Preserving King's legacy in Florida
Voting rights: Reform in Florida must be seen as part of the continuing struggle for civil rights.

 
ON THIS SOLEMN day of remembrance, the words of Martin Luther King Jr. will be heard again
in churches, at marches and at other ceremonies.
Few men inspired more revolutionary action, more courageous demand for human rights and for the
dignity of humankind. Few overcame such implacable enemies.

King made us understand that equal protection under the law was everyone's concern -- especially in a nation
like ours, one based on the power and sanctity of a single vote and on the accountability of those who are elected.
Nothing could make the point more clearly today than the recent fiasco in Florida.

The sheer number of irregularities in the Nov. 7 presidential balloting there suggests a formidable and disturbing
assault on voting rights. Minority voters found themselves as far from the ballot box on Election Day as they
were in the deepest, most blatantly racist, South.

As if poll taxes and rules about reading and understanding the Constitution were still in force, every conceivable
pretext was employed to deny the vote to properly registered Americans -- if widespread allegations are true.

Despite a record number of minority registrants, polling places in black neighborhoods were strangely unprepared,
machinery was left outdated (even as it was modernized in other areas) and all of this was done with a police
presence that raises disturbing questions. A thorough investigation is critically important.

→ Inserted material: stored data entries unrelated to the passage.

Relaxed structures from a DFT study of interstitial Al at the Si core of the basal 90° Shockley partial in SiC (P63mc)

They can include metastable forms and reference structures, such as a clean host or a free molecule. Learned potentials proposed many of the starting structures, and made any amorphous part.

The defect in the perfect supercell (AlC448Si448, charge +3), relaxed in r2SCAN:
897
Lattice="18.6574 -20.1532 -1.5388 18.6574 20.1532 1.5388 0 0 12.3107" pbc="T T T"
Si 17.749 -17.608 0.013
C 17.767 -15.731 0.003
Si 15.983 -15.105 0.001
Si 21.326 -15.1 0.003
C 15.991 -13.224 0
C 21.323 -13.223 0
Si 14.212 -12.592 0
Si 19.545 -12.587 0.001
Si 24.88 -12.589 0.001
C 14.215 -10.701 0
C 19.546 -10.699 0
C 24.876 -10.699 0
Si 10.664 -10.08 0
Si 15.992 -10.074 0
Si 21.323 -10.072 0
Si 26.653 -10.075 0
C 10.664 -8.191 0
C 15.993 -8.188 0
C 21.323 -8.187 0
C 26.652 -8.188 0
Si 7.122 -7.576 0
Si 12.443 -7.559 0
Si 17.77 -7.555 0
Si 23.099 -7.555 0
Si 28.427 -7.559 0
C 7.128 -5.679 0
C 12.442 -5.664 0
C 17.77 -5.662 0
C 23.099 -5.662 0
C 28.429 -5.664 0
Si 5.366 -5.096 0
Si 10.671 -5.043 0
Si 15.995 -5.039 0
Si 21.322 -5.037 0
Si 26.649 -5.039 0
Si 31.973 -5.044 0
C 5.427 -3.195 0
C 10.668 -3.153 0
C 15.994 -3.151 0
C 21.323 -3.15 0
C 26.652 -3.151 0
C 31.981 -3.152 0
Si 3.729 -2.657 0
Si 8.904 -2.521 0
Si 14.221 -2.52 0
Si 19.546 -2.519 0
Si 24.873 -2.519 0
Si 30.196 -2.52 0
Al 1.778 -1.471 0
C 3.537 -0.642 0
C 8.887 -0.627 0
C 14.217 -0.625 0
C 19.546 -0.625 0
C 24.875 -0.625 0
C 30.203 -0.625 0
C 35.503 -0.619 0
Si 5.373 0.009 0
Si 10.673 0 0
Si 15.996 -0.002 0
Si 21.322 -0.001 0
Si 26.649 -0.001 0
Si 31.969 0.003 0
C 18.661 -18.271 1.533
C 15.102 -15.738 1.54
C 20.433 -15.731 1.541
Si 18.654 -15.1 1.542
C 13.327 -13.227 1.539
C 18.657 -13.222 1.54
C 23.989 -13.224 1.539
Si 16.878 -12.589 1.54
Si 22.213 -12.587 1.54
C 11.551 -10.702 1.539
C 16.881 -10.7 1.539
C 22.211 -10.699 1.539
Si 13.328 -10.077 1.54
Si 18.657 -10.072 1.539
Si 23.988 -10.073 1.539
C 8 -8.193 1.541
C 13.328 -8.189 1.539
C 18.658 -8.188 1.539
C 23.987 -8.188 1.539
C 29.317 -8.189 1.539
Si 9.781 -7.564 1.54
Si 15.106 -7.557 1.539
Si 20.434 -7.554 1.539
Si 25.763 -7.556 1.539
C 9.78 -5.666 1.54
C 15.106 -5.663 1.539
C 20.435 -5.662 1.539
C 25.764 -5.663 1.539
C 31.093 -5.665 1.539
Si 8.013 -5.05 1.543
Si 13.332 -5.04 1.54
Si 18.659 -5.038 1.539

But so is support for that investigation from people of good faith and moral courage. The nation, including both
major political parties and many voters, has paid too little attention to the toll on minority voting rights in Florida.
It's almost as if many people believe this is a "black problem," to be addressed only by African-Americans, if at all.

Here, King's words are useful: "Injustice anywhere is a threat to justice everywhere," he said in his famous
"Letter from the Birmingham Jail." "We are caught in an inescapable network of mutuality, tied in a single
garment of destiny. Whatever affects one directly, affects all indirectly."

We must know that this observation challenges us today as sharply and urgently as when it was written in April 1963.

We remain in awe of King's words, humbled by the recollection of his devotion -- and surely renewed
in our dedication to preserve and extend the progress he inspired.